Tasks to perform:
#1 Check each statement against the text on Wreghitt's Broadway productions, answering yes if it agrees and no if it does not, and quote the deciding words for each: (a) The Beauty Queen of Leenane ran for two years; (b) critics praised The Beauty Queen of Leenane; (c) The Beauty Queen of Leenane transferred from the Walter Kerr Theatre to the Atlantic Theatre Company.
#2 According to the text on Wreghitt's Broadway productions, which two McDonagh plays did Mr. Wreghitt produce after The Beauty Queen of Leenane?

Reading text:
=======

Wreghitt won a Tony Award nomination for his initial Broadway effort, the transfer from the Atlantic Theatre Company to the Walter Kerr Theatre of McDonagh's bloody, romantic, gothic and hilarious tale of a mother-daughter rivalry The Beauty Queen of Leenane. The play ran for a year and earned plaudits galore from critics, who hailed the New York arrival of the young writer. The production also established a career-long relationship between the producer and writer. Mr. Wreghitt went on to produce McDonagh's The Lonesome West and The Lieutenant of Inishmore to Broadway. Neither did as well as Beauty Queen, but each was nominated for a Tony.

=======

Available data:
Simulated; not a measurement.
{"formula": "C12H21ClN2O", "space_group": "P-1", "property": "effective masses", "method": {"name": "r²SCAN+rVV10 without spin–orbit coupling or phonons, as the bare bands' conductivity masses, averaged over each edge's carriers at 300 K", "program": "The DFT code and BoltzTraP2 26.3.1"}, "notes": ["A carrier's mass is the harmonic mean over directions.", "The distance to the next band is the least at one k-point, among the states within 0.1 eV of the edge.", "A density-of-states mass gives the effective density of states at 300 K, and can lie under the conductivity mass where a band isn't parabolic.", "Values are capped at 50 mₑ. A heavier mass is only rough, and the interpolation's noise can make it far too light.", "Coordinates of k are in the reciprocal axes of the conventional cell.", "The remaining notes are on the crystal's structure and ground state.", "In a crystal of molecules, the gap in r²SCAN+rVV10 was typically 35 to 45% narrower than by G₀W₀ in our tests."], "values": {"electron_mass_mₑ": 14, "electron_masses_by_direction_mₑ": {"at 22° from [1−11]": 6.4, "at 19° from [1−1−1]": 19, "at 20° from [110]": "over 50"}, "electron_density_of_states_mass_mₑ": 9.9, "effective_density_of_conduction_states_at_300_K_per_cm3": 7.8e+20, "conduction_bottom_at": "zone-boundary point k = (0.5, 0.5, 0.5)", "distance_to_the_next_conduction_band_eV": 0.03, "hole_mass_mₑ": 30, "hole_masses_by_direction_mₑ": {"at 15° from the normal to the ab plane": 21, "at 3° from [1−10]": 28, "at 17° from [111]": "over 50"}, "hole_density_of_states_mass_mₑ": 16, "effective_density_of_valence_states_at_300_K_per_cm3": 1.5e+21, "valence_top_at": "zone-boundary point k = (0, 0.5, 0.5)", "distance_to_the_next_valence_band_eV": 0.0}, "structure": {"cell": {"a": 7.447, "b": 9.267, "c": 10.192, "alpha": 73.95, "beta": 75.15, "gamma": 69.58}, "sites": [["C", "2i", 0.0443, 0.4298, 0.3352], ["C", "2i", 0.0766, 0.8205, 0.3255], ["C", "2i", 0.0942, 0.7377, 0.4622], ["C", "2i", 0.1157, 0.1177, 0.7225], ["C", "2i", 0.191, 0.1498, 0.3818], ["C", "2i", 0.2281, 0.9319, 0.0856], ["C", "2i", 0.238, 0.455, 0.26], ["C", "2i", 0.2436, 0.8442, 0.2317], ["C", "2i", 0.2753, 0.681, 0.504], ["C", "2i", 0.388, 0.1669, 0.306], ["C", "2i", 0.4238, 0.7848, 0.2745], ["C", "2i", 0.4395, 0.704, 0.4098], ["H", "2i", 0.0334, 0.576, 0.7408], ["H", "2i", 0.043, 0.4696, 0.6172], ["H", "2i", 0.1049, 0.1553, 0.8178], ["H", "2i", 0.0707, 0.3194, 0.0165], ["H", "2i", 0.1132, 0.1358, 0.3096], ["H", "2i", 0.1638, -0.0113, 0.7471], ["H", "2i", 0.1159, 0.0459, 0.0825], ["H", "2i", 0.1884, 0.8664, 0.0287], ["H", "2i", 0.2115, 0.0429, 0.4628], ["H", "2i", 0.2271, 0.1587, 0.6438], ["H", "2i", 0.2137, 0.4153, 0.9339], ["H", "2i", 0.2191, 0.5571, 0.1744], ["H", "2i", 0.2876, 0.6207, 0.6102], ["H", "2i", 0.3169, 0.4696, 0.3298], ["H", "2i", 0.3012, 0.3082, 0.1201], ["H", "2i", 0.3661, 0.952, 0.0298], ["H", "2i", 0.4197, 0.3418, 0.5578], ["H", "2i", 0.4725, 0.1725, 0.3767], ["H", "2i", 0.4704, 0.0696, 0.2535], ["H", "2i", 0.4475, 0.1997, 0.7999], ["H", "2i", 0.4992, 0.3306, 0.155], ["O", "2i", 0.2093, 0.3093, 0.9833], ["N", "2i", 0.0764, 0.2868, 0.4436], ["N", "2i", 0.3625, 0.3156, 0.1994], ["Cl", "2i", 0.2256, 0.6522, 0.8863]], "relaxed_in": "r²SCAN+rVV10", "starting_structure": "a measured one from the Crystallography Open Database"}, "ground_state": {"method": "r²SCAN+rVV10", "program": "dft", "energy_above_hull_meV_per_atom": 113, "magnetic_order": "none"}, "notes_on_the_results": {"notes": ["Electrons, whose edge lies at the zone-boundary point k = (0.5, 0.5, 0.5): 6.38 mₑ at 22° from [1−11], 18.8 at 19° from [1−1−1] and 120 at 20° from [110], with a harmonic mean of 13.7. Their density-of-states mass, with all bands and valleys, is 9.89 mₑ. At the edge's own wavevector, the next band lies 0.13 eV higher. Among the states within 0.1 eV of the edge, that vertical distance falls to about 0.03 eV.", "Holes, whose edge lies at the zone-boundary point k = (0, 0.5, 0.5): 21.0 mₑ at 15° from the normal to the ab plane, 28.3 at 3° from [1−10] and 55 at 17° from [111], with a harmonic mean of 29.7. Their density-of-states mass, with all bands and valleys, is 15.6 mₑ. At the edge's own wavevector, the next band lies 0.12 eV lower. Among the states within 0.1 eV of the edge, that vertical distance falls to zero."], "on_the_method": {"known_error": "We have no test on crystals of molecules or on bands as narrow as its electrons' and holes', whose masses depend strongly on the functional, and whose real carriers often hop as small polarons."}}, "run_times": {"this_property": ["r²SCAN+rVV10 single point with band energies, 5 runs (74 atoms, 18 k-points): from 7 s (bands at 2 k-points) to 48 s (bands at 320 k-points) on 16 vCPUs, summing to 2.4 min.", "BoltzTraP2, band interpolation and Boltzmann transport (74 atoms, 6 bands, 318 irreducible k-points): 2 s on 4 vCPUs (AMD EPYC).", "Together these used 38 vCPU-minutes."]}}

=======

Solved problems:
#1
(a) No: "The play ran for a year"
(b) Yes: "earned plaudits galore from critics"
(c) No: "the transfer from the Atlantic Theatre Company to the Walter Kerr Theatre"

#2 The Lonesome West and The Lieutenant of Inishmore.